With its business on the rise, the Bering Straits Native Corporation announced Friday a special dividend of $500 to qualifying elders. The money will come in handy for elders living on fixed incomes, including those in rural areas where living costs are much higher than in Anchorage, said Matt Ganley, vice president of resources and external affairs.
The dividend will be paid by May 15 to shareholders 65 or older who received 100 original shares of common stock. "Since we are experiencing growth, we need to provide help to our elders," Ganley said.
The corporation was created by Congress four decades ago to provide opportunities to Alaska Natives with ties to the Bering Straits region. In 2011, it had revenues of about $200 million, Ganley said. Based in Nome, Bering Straits has grown in construction, federal contracts and other areas.
On Thursday, Calista Corp., representing Alaska Native shareholders from the Yukon-Kuskokwim Delta in Southwest Alaska, approved a dividend totaling $4 million. With a huge shareholder base of more than 12,000 people, the dividend will be $3 per share, or $300 for those owning 100 shares. The money should be mailed out Friday, April 13. The company reported revenue of $300 million in 2011, netting $16 million after taxes. Boosted by federal contracts, Calista began issuing a dividend five years ago after a long dry spell. The dividends have grown yearly, the company said in a press release.
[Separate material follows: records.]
Relaxed structures: Sn5Ge8Si

One point defect at a time was put into Sn5Ge8Si: Ge vacancy (site 1 of 8); Ge vacancy (site 6 of 8). The perfect cell has 42 atoms. Its lattice was held, and the atoms relaxed.

Sn5Ge8Si (Cm), relaxed in PBEsol:
{"group": "Cm", "cell": {"a": 7.319, "b": 4.223, "c": 24.334, "beta": 95.76}, "sites": [["Ge", "2a", 0.0353, 0, 0.1061], ["Ge", "2a", 0.2124, 0.5, 0.1369], ["Ge", "2a", 0.2855, 0, 0.8564], ["Ge", "2a", 0.3193, 0, 0.9582], ["Ge", "2a", 0.3602, 0.5, 0.5806], ["Ge", "2a", 0.394, 0.5, 0.6817], ["Ge", "2a", 0.4284, 0, 0.2852], ["Ge", "2a", 0.4622, 0, 0.3863], ["Si", "2a", 0.1092, 0.5, 0.8279], ["Sn", "2a", 0.0737, 0.5, 0.7205], ["Sn", "2a", 0.1419, 0, 0.4252], ["Sn", "2a", 0.1805, 0, 0.5418], ["Sn", "2a", 0.2487, 0.5, 0.2464], ["Sn", "2a", 0.4989, 0.5, 0.9966]]}

A neutral Ge vacancy (site 1 of 8) in Sn5Ge8Si (Cm), 42-atom cell, relaxed in PBEsol:
41
Lattice="6.337 3.6566 -0.0003 -0.0018 7.3163 0.0003 -2.1147 1.2209 24.2112" pbc="T T T"
Ge 2.133 3.645 2.423
Ge -0.031 7.304 2.42
Ge 4.22 7.347 2.42
Ge -0.002 4.878 3.196
Ge 4.22 4.882 3.195
Ge 2.104 8.536 3.195
Sn 0.01 4.871 5.874
Sn 4.224 4.893 5.873
Sn 2.096 8.527 5.874
Ge 4.221 9.755 6.819
Ge 0 2.439 6.861
Ge 2.111 6.095 6.861
Ge 0.001 2.439 9.326
Ge 2.111 6.095 9.326
Ge 4.221 9.755 9.295
Sn 2.118 3.654 10.29
Sn -0.007 7.312 10.283
Sn 4.224 7.322 10.282
Sn 2.112 3.657 13.149
Sn -0.006 7.316 13.138
Sn 4.221 7.319 13.137
Ge -0.005 4.88 14.113
Ge 4.227 4.881 14.114
Ge 2.108 8.531 14.114
Ge -0.01 4.883 16.579
Ge 4.234 4.883 16.58
Ge 2.11 8.524 16.58
Sn 0.019 2.449 17.561
Sn 2.112 6.075 17.561
Sn 4.206 9.764 17.558
Si 0.014 2.444 20.183
Si 2.114 6.082 20.183
Si 4.214 9.759 20.179
Ge 0 7.315 20.843
Ge 4.226 7.315 20.842
Ge 2.117 3.655 21.052
Ge -0.007 7.318 23.326
Ge 4.22 7.319 23.325
Sn 0.388 4.653 23.932
Sn 3.825 4.652 23.925
Sn 2.105 8.993 23.925

A neutral Ge vacancy (site 6 of 8) in Sn5Ge8Si (Cm), 42-atom cell, relaxed in PBEsol:
41
Lattice="6.337 3.6566 -0.0003 -0.0018 7.3163 0.0003 -2.1147 1.2209 24.2112" pbc="T T T"
Sn 2.116 3.642 0.019
Sn 6.334 3.658 0.019
Sn 4.239 7.32 0.019
Ge 2.121 3.649 2.704
Ge 0.005 7.312 2.704
Ge 4.236 7.311 2.704
Ge 0.033 4.886 3.478
Ge 4.21 4.884 3.472
Ge 2.12 8.501 3.478
Sn 0.307 5.042 6.189
Sn 3.913 5.056 6.177
Sn 2.122 8.186 6.189
Ge -0.003 2.429 6.905
Ge 4.23 9.761 6.905
Ge 2.099 6.103 8.454
Ge -0.011 2.438 9.348
Ge 4.219 9.763 9.348
Sn 2.101 3.871 10.127
Sn 0.177 7.213 10.139
Sn 4.033 7.218 10.127
Sn 2.103 3.688 12.998
Sn 0.01 7.309 13.007
Sn 4.193 7.307 12.998
Ge -0.019 4.875 13.985
Ge 4.225 4.876 13.986
Ge 2.104 8.552 13.985
Ge -0.015 4.873 16.455
Ge 4.226 4.876 16.456
Ge 2.108 8.549 16.455
Sn -0.003 2.438 17.436
Sn 2.104 6.1 17.412
Sn 4.222 9.757 17.436
Si 2.108 6.098 20.047
Si -0.002 2.438 20.061
Si 4.223 9.756 20.061
Ge 2.111 3.659 20.764
Ge -0.002 7.316 20.782
Ge 4.222 7.315 20.764
Ge 2.114 3.659 23.251
Ge 0.003 7.313 23.279
Ge 4.224 7.313 23.251

Relaxed structures: TiSe

In TiSe, every Se atom was replaced by B or S. Each began in the structure of TiSe, and the atoms and the lattice relaxed within its symmetry.

TiB (P4/mmm), unstable to distortion according to a learned potential, relaxed in PBEsol (GPAW):
{"group": "P4/mmm", "cell": {"a": 2.545, "c": 3.195}, "sites": [["B", "1d", 0.5, 0.5, 0.5], ["Ti", "1a", 0, 0, 0]]}

TiS (Pnma), held on the lattice of TiSe, relaxed in PBEsol (GPAW):
{"group": "Pnma", "cell": {"a": 6.404, "b": 3.408, "c": 6.174}, "sites": [["S", "4c", 0.2338, 0.25, 0.4133], ["Ti", "4c", 0.0004, 0.25, 0.8001]]}

Relaxed structures: Sb6S2Se2Te5

One point defect at a time was put into Sb6S2Se2Te5: Sb-on-Se antisite; Se-on-Sb antisite (next to 1 S). The perfect cell has 30 atoms. Its lattice was held, and the atoms relaxed.

Sb6S2Se2Te5 (P-1), relaxed in rVV10:
{"group": "P-1", "cell": {"a": 4.238, "b": 10.445, "c": 11.169, "alpha": 104.34, "beta": 100.94, "gamma": 90.0}, "sites": [["S", "2i", 0.2387, 0.6765, 0.4776], ["Sb", "2i", 0.0316, 0.7995, 0.0635], ["Sb", "2i", 0.2961, 0.1851, 0.5928], ["Sb", "2i", 0.3584, 0.8086, 0.717], ["Se", "2i", 0.1652, 0.9875, 0.3307], ["Te", "1d", 0.5, 0, 0], ["Te", "2i", 0.1071, 0.3669, 0.214], ["Te", "2i", 0.4277, 0.3714, 0.8554]]}

A neutral Sb-on-Se antisite in Sb6S2Se2Te5 (P-1), 30-atom cell, relaxed in rVV10:
30
Lattice="0 8.4762 0 2.5361 0 -10.1323 -10.9658 -2.119 0.1068" pbc="T T T"
Sb -1.044 0.002 -10.008
Te -8.383 4.223 -10.023
Se -1.157 4.263 -9.982
Sb -5.838 -0.004 -8.212
Sb -2.368 6.499 -8.245
Sb 1.403 0.027 -8.085
Sb -2.481 2.165 -8.084
Sb 1.278 4.252 -8.134
Sb -5.787 4.179 -7.912
S -3.516 0.053 -6.815
S -3.613 3.943 -6.581
Te 0.028 6.394 -6.379
Te -7.104 2.065 -6.334
Te 0.029 2.121 -6.325
Te -6.874 6.359 -6.255
Te -1.315 4.25 -3.849
Te -8.49 -0.038 -3.728
Te -1.472 -0.033 -3.7
Te -8.427 4.242 -3.719
S -4.901 2.24 -3.267
S -4.891 6.243 -3.188
Sb -9.791 2.13 -2.054
Sb -2.62 2.214 -2.072
Sb -9.808 6.361 -1.976
Sb -5.963 4.261 -1.883
Sb -2.616 6.362 -1.788
Sb -6.107 -0.009 -1.675
Se -7.321 6.441 -0.075
Se -7.292 2.03 -0.009
Te -0.004 2.118 -0.027

A neutral Se-on-Sb antisite (next to 1 S) in Sb6S2Se2Te5 (P-1), 30-atom cell, relaxed in rVV10:
30
Lattice="0 8.4762 0 2.5361 0 -10.1323 -10.9658 -2.119 0.1068" pbc="T T T"
Se -1.092 0.021 -9.983
Te -8.288 0.059 -9.923
Se -1.144 4.137 -9.941
Sb -2.372 2.279 -8.311
Sb -5.876 4.199 -8.255
Sb 1.248 0.05 -8.236
Sb -2.454 6.328 -8.172
Sb 1.406 4.283 -7.967
Se -5.699 -0.215 -7.681
S -3.514 4.251 -6.859
S -3.654 -0.274 -6.69
Te 0.006 2.141 -6.385
Te -6.996 6.305 -6.356
Te -0.067 6.424 -6.371
Te -7.13 2.393 -6.169
Te -8.425 0.003 -3.711
Te -1.343 0.016 -3.681
Te -1.444 4.206 -3.723
Te -8.48 4.298 -3.694
S -4.803 1.947 -3.266
S -4.879 6.492 -3.322
Sb -5.951 0.029 -1.982
Sb -9.794 2.121 -1.98
Sb -2.65 6.403 -2.048
Sb -2.574 2.081 -1.849
Sb -9.715 6.389 -1.842
Sb -6.136 4.228 -1.721
Se -7.311 2.199 -0.118
Se -7.286 6.208 -0.121
Te -0.026 6.357 -0.028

The Arctic Slope Regional Corp. also recently announced it was issuing a spring dividend totaling about $12 million, or $10.38 per share. That's about $1,038 for the average shareholders with 100 shares of stock. The dividend will be issued April 13.
Arctic Slope, with headquarters in Barrow, represents about 11,000 Inupiat shareholders with ties to the Arctic Slope. With its heartland in the petroleum-rich North Slope, Arctic Slope is among the wealthiest Native corporations. It issues a fall dividend as well.